Q: I am a landlord that owns residential rental properties in Poway, San Ysidro, and La Jolla. All of the tenants living in these unit have been living in the properties for more than 2 years and are on month- to-month agreements. What type of termination notice do I need to give my tenants?

A: Tenants that live in a property for over a year are entitled to at least 60 days’ notice prior to termination of their tenancy.  In certain jurisdictions, tenants that have lived in a property for more than two years are also entitled to know the cause, or reason, that they are being terminated.  For example, the City of San Diego’s Tenant’s Right to Know Ordinance only allows a landlord to terminate a tenant that has lived in the property for more than two years for specific reasons set out by the ordinance.  For a full list of the causes, please see San Diego Municipal Code Section §98.0730.  Many communities in the City of San Diego are commonly mistaken as separate cities. You should always check with the City of San Diego website and/or an attorney to see if your property falls within the City of San Diego. Failure to list a proper cause on a 60-day notice will cause you to lose an eviction. For example, Poway is its own City within San Diego County but San Ysidro and La Jolla are communities in the City of San Diego and will require a specific cause on a 60-day notice to terminate a month-to-month tenancy of two or more years.

Q: I am a landlord and my tenant has not paid their rent. I served the tenant a three-day notice to pay rent or quit on Friday. When does my notice expire?

A: Effective September 1, 2019, the calculation of a three-day notice period for non-payment of rent has changed. Weekends and court holidays no longer count towards the notice period.  Under the new rule, if a three-day notice is served on a Friday, then the first day of the notice period is the following Monday because Saturday and Sunday do not count. Thus, the three-day notice will expire on Wednesday and you may proceed with the unlawful detainer on Thursday.

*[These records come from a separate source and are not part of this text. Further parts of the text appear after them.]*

Relaxed structures: Sr4Mg3Ag

Films of Sr4Mg3Ag with (110) faces were cut to different thicknesses. Each has the bulk's composition, and bare surfaces. Indices refer to the conventional cell of the ordered crystal (P4/mmm). The in-plane lattice was held at the bulk's, and all atoms relaxed.

Sr4Mg3Ag (P4/mmm), relaxed in PBEsol:
{"group": "P4/mmm", "cell": {"a": 4.043, "c": 16.265}, "sites": [["Ag", "1d", 0.5, 0.5, 0.5], ["Mg", "1c", 0.5, 0.5, 0], ["Mg", "2h", 0.5, 0.5, 0.2575], ["Sr", "2g", 0, 0, 0.1291], ["Sr", "2g", 0, 0, 0.3884]]}

Sr4Mg3Ag (P4/mmm), relaxed in r2SCAN+rVV10:
{"group": "P4/mmm", "cell": {"a": 4.087, "c": 16.43}, "sites": [["Ag", "1d", 0.5, 0.5, 0.5], ["Mg", "1c", 0.5, 0.5, 0], ["Mg", "2h", 0.5, 0.5, 0.2573], ["Sr", "2g", 0, 0, 0.1294], ["Sr", "2g", 0, 0, 0.3881]]}

The (110) surface of Sr4Mg3Ag (P4/mmm), 5.7 Å film, relaxed in r2SCAN:
16
Lattice="16.4807 0 0 0 5.815 0 0 0 15.8584" pbc="T T F"
Sr 2.016 2.908 5.763
Sr 14.465 2.908 5.763
Sr 6.233 2.908 6.438
Sr 10.247 2.908 6.438
Ag 8.24 0 6.951
Mg 0 0 7.1
Mg 3.698 0 7.055
Mg 12.783 0 7.055
Mg 0 2.908 8.758
Mg 3.698 2.908 8.803
Mg 12.783 2.908 8.803
Ag 8.24 2.908 8.908
Sr 6.233 0 9.42
Sr 10.247 0 9.42
Sr 2.016 0 10.096
Sr 14.465 0 10.096

The (110) surface of Sr4Mg3Ag (P4/mmm), 5.7 Å film, relaxed in PBEsol:
16
Lattice="16.2663 0 0 0 5.7171 0 0 0 15.8584" pbc="T T F"
Sr 1.985 2.859 5.771
Sr 14.281 2.859 5.771
Sr 6.159 2.859 6.451
Sr 10.107 2.859 6.451
Ag 8.133 0 6.976
Mg 0 0 7.114
Mg 3.653 0 7.071
Mg 12.614 0 7.071
Mg 0 2.859 8.744
Mg 3.653 2.859 8.787
Mg 12.614 2.859 8.787
Ag 8.133 2.859 8.882
Sr 6.159 0 9.407
Sr 10.107 0 9.407
Sr 1.985 0 10.088
Sr 14.281 0 10.088

The (110) surface of Sr4Mg3Ag (P4/mmm), 5.7 Å film, relaxed in r2SCAN+rVV10:
16
Lattice="16.4306 0 0 0 5.7805 0 0 0 15.8584" pbc="T T F"
Sr 2.009 2.89 5.715
Sr 14.421 2.89 5.715
Sr 6.202 2.89 6.425
Sr 10.228 2.89 6.425
Ag 8.215 0 7.002
Mg 0 0 7.12
Mg 3.649 0 7.077
Mg 12.781 0 7.077
Mg 0 2.89 8.738
Mg 3.649 2.89 8.781
Mg 12.781 2.89 8.781
Ag 8.215 2.89 8.856
Sr 6.202 0 9.433
Sr 10.228 0 9.433
Sr 2.009 0 10.143
Sr 14.421 0 10.143

The (110) surface of Sr4Mg3Ag (P4/mmm), 8.6 Å film, relaxed in r2SCAN:
24
Lattice="16.4807 0 0 0 5.815 0 0 0 18.7168" pbc="T T F"
Sr 2.091 2.908 6.343
Sr 14.39 2.908 6.343
Mg 0 0 6.578
Mg 4.183 0 6.629
Mg 12.298 0 6.629
Sr 6.321 2.908 6.559
Sr 10.16 2.908 6.559
Ag 8.24 0 6.717
Sr 2.068 0 9.358
Sr 6.366 0 9.358
Sr 10.115 0 9.358
Sr 14.412 0 9.358
Mg 0 2.908 9.358
Mg 4.115 2.908 9.358
Ag 8.24 2.908 9.358
Mg 12.366 2.908 9.358
Ag 8.24 0 12
Mg 0 0 12.139
Mg 4.183 0 12.088
Mg 12.298 0 12.088
Sr 6.321 2.908 12.158
Sr 10.16 2.908 12.158
Sr 2.091 2.908 12.374
Sr 14.39 2.908 12.374

The (110) surface of Sr4Mg3Ag (P4/mmm), 8.6 Å film, relaxed in PBEsol:
24
Lattice="16.2663 0 0 0 5.7171 0 0 0 18.7168" pbc="T T F"
Sr 2.072 2.859 6.384
Sr 14.194 2.859 6.384
Mg 0 0 6.627
Sr 6.259 2.859 6.579
Sr 10.008 2.859 6.579
Mg 4.144 0 6.678
Mg 12.123 0 6.678
Ag 8.133 0 6.752
Sr 2.046 0 9.358
Sr 6.295 0 9.358
Sr 9.971 0 9.358
Sr 14.221 0 9.358
Mg 0 2.859 9.358
Mg 4.081 2.859 9.358
Ag 8.133 2.859 9.358
Mg 12.185 2.859 9.358
Mg 4.144 0 12.038
Ag 8.133 0 11.965
Mg 12.123 0 12.038
Mg 0 0 12.09
Sr 6.259 2.859 12.137
Sr 10.008 2.859 12.137
Sr 2.072 2.859 12.333
Sr 14.194 2.859 12.333

The (110) surface of Sr4Mg3Ag (P4/mmm), 8.6 Å film, relaxed in r2SCAN+rVV10:
24
Lattice="16.4306 0 0 0 5.7805 0 0 0 18.7168" pbc="T T F"
Sr 2.088 2.89 6.34
Sr 14.343 2.89 6.34
Mg 0 0 6.586
Mg 4.177 0 6.637
Mg 12.254 0 6.637
Sr 6.309 2.89 6.563
Sr 10.121 2.89 6.563
Ag 8.215 0 6.743
Sr 2.066 0 9.358
Sr 6.349 0 9.358
Sr 10.081 0 9.358
Sr 14.364 0 9.358
Mg 0 2.89 9.358
Mg 4.105 2.89 9.358
Ag 8.215 2.89 9.358
Mg 12.326 2.89 9.358
Ag 8.215 0 11.974
Mg 0 0 12.13
Mg 4.177 0 12.08
Mg 12.254 0 12.08
Sr 6.309 2.89 12.154
Sr 10.121 2.89 12.154
Sr 2.088 2.89 12.377
Sr 14.343 2.89 12.377

The (110) surface of Sr4Mg3Ag (P4/mmm), 11.4 Å film, relaxed in r2SCAN:
32
Lattice="16.4807 0 0 0 5.815 0 0 0 21.5752" pbc="T T F"
Sr 2.101 2.908 6.095
Sr 14.379 2.908 6.095
Sr 6.331 2.908 6.504
Sr 10.15 2.908 6.504
Mg 0 0 6.618
Mg 4.115 0 6.738
Mg 12.366 0 6.738
Ag 8.24 0 6.865
Mg 0 2.908 8.916
Mg 4.036 2.908 9.059
Mg 12.445 2.908 9.059
Ag 8.24 2.908 9.212
Sr 2.023 0 9.441
Sr 14.458 0 9.441
Sr 6.316 0 9.459
Sr 10.164 0 9.459
Sr 2.023 2.908 12.134
Sr 6.316 2.908 12.116
Sr 10.164 2.908 12.116
Sr 14.458 2.908 12.134
Ag 8.24 0 12.363
Mg 4.036 0 12.516
Mg 12.445 0 12.516
Mg 0 0 12.659
Ag 8.24 2.908 14.71
Mg 4.115 2.908 14.837
Mg 12.366 2.908 14.837
Mg 0 2.908 14.957
Sr 6.331 0 15.071
Sr 10.15 0 15.071
Sr 2.101 0 15.48
Sr 14.379 0 15.48

The (110) surface of Sr4Mg3Ag (P4/mmm), 11.4 Å film, relaxed in PBEsol:
32
Lattice="16.2663 0 0 0 5.7171 0 0 0 21.5752" pbc="T T F"
Sr 2.079 2.859 6.258
Sr 14.187 2.859 6.258
Sr 6.263 2.859 6.549
Sr 10.003 2.859 6.549
Mg 0 0 6.689
Mg 4.117 0 6.796
Mg 12.149 0 6.796
Ag 8.133 0 6.902
Mg 0 2.859 9.045
Mg 4.039 2.859 9.149
Mg 12.227 2.859 9.149
Ag 8.133 2.859 9.219
Sr 2.018 0 9.435
Sr 14.249 0 9.435
Sr 6.267 0 9.47
Sr 10 0 9.47
Sr 2.018 2.859 12.14
Sr 6.267 2.859 12.105
Sr 10 2.859 12.105
Sr 14.249 2.859 12.14
Mg 4.039 0 12.426
Ag 8.133 0 12.356
Mg 12.227 0 12.426
Mg 0 0 12.53
Ag 8.133 2.859 14.674
Mg 4.117 2.859 14.78
Mg 12.149 2.859 14.78
Mg 0 2.859 14.886
Sr 6.263 0 15.026
Sr 10.003 0 15.026
Sr 2.079 0 15.317
Sr 14.187 0 15.317

The (110) surface of Sr4Mg3Ag (P4/mmm), 11.4 Å film, relaxed in r2SCAN+rVV10:
32
Lattice="16.4306 0 0 0 5.7805 0 0 0 21.5752" pbc="T T F"
Sr 2.101 2.89 6.09
Sr 14.33 2.89 6.09
Sr 6.32 2.89 6.512
Sr 10.11 2.89 6.512
Mg 0 0 6.64
Mg 4.114 0 6.76
Mg 12.317 0 6.76
Ag 8.215 0 6.905
Mg 0 2.89 8.908
Mg 4.03 2.89 9.06
Mg 12.401 2.89 9.06
Ag 8.215 2.89 9.211
Sr 2.018 0 9.453
Sr 6.303 0 9.476
Sr 10.128 0 9.476
Sr 14.413 0 9.453
Sr 2.018 2.89 12.122
Sr 6.303 2.89 12.1
Sr 10.128 2.89 12.1
Sr 14.413 2.89 12.122
Ag 8.215 0 12.365
Mg 4.03 0 12.515
Mg 12.401 0 12.515
Mg 0 0 12.667
Ag 8.215 2.89 14.671
Mg 4.114 2.89 14.815
Mg 12.317 2.89 14.815
Mg 0 2.89 14.936
Sr 6.32 0 15.063
Sr 10.11 0 15.063
Sr 2.101 0 15.485
Sr 14.33 0 15.485

The (110) surface of Sr4Mg3Ag (P4/mmm), 14.3 Å film, relaxed in r2SCAN:
40
Lattice="16.4807 0 0 0 5.815 0 0 0 24.4335" pbc="T T F"
Sr 2.123 2.908 6.242
Sr 14.358 2.908 6.242
Sr 6.346 2.908 6.511
Sr 10.135 2.908 6.511
Mg 0 0 6.583
Mg 4.219 0 6.661
Mg 12.262 0 6.661
Ag 8.24 0 6.762
Mg 0 2.908 9.116
Mg 4.138 2.908 9.213
Mg 12.343 2.908 9.213
Sr 2.084 0 9.333
Sr 14.396 0 9.333
Ag 8.24 2.908 9.288
Sr 6.365 0 9.396
Sr 10.115 0 9.396
Mg 0 0 12.217
Mg 4.17 0 12.217
Ag 8.24 0 12.217
Mg 12.31 0 12.217
Sr 2.074 2.908 12.217
Sr 6.345 2.908 12.217
Sr 10.136 2.908 12.217
Sr 14.407 2.908 12.217
Sr 6.365 0 15.038
Sr 10.115 0 15.038
Sr 2.084 0 15.101
Sr 14.396 0 15.101
Ag 8.24 2.908 15.145
Mg 4.138 2.908 15.221
Mg 12.343 2.908 15.221
Mg 0 2.908 15.318
Ag 8.24 0 17.672
Mg 4.219 0 17.773
Mg 12.262 0 17.773
Mg 0 0 17.85
Sr 6.346 2.908 17.922
Sr 10.135 2.908 17.922
Sr 2.123 2.908 18.192
Sr 14.358 2.908 18.192

The (110) surface of Sr4Mg3Ag (P4/mmm), 14.3 Å film, relaxed in PBEsol:
40
Lattice="16.2663 0 0 0 5.7171 0 0 0 24.4335" pbc="T T F"
Sr 2.102 2.859 6.352
Sr 14.165 2.859 6.352
Sr 6.28 2.859 6.58
Sr 9.986 2.859 6.58
Mg 0 0 6.659
Mg 4.185 0 6.744
Mg 12.081 0 6.744
Ag 8.133 0 6.837
Mg 0 2.859 9.194
Mg 4.11 2.859 9.275
Ag 8.133 2.859 9.319
Mg 12.156 2.859 9.275
Sr 2.062 0 9.373
Sr 6.298 0 9.437
Sr 9.968 0 9.437
Sr 14.205 0 9.373
Mg 0 0 12.217
Mg 4.129 0 12.217
Ag 8.133 0 12.217
Mg 12.137 0 12.217
Sr 2.055 2.859 12.217
Sr 6.288 2.859 12.217
Sr 9.978 2.859 12.217
Sr 14.211 2.859 12.217
Sr 6.298 0 14.997
Sr 9.968 0 14.997
Sr 2.062 0 15.06
Sr 14.205 0 15.06
Ag 8.133 2.859 15.114
Mg 0 2.859 15.24
Mg 4.11 2.859 15.158
Mg 12.156 2.859 15.158
Ag 8.133 0 17.597
Mg 4.185 0 17.689
Mg 12.081 0 17.689
Mg 0 0 17.775
Sr 6.28 2.859 17.854
Sr 9.986 2.859 17.854
Sr 2.102 2.859 18.082
Sr 14.165 2.859 18.082

The (110) surface of Sr4Mg3Ag (P4/mmm), 14.3 Å film, relaxed in r2SCAN+rVV10:
40
Lattice="16.4306 0 0 0 5.7805 0 0 0 24.4335" pbc="T T F"
Sr 2.123 2.89 6.251
Sr 14.308 2.89 6.251
Sr 6.335 2.89 6.531
Sr 10.095 2.89 6.531
Mg 0 0 6.606
Mg 4.22 0 6.688
Mg 12.211 0 6.688
Ag 8.215 0 6.806
Mg 0 2.89 9.124
Mg 4.134 2.89 9.227
Mg 12.296 2.89 9.227
Sr 2.081 0 9.346
Sr 14.349 0 9.346
Ag 8.215 2.89 9.303
Sr 6.353 0 9.419
Sr 10.077 0 9.419
Mg 0 0 12.217
Mg 4.161 0 12.217
Ag 8.215 0 12.217
Mg 12.27 0 12.217
Sr 2.069 2.89 12.217
Sr 6.335 2.89 12.217
Sr 10.096 2.89 12.217
Sr 14.362 2.89 12.217
Sr 6.353 0 15.015
Sr 10.077 0 15.015
Sr 2.081 0 15.087
Sr 14.349 0 15.087
Ag 8.215 2.89 15.131
Mg 4.134 2.89 15.207
Mg 12.296 2.89 15.207
Mg 0 2.89 15.309
Ag 8.215 0 17.628
Mg 4.22 0 17.746
Mg 12.211 0 17.746
Mg 0 0 17.827
Sr 6.335 2.89 17.903
Sr 10.095 2.89 17.903
Sr 2.123 2.89 18.182
Sr 14.308 2.89 18.182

Q: I filed an unlawful detainer (eviction) against one of my tenants. My tenant was personally served with the summons and complaint on Thursday. When is my tenant’s deadline to file a response with the court?

A: Effective September 1, 2019, the calculation of a tenant’s deadline to respond has changed.  Weekends no longer count towards the response period, like court holidays.  If the tenant is served Thursday, then Friday, Monday, Tuesday, and Wednesday count towards the first through fourth days, unless one of those days is a court holiday. Thus, your tenant must respond to the lawsuit by Thursday.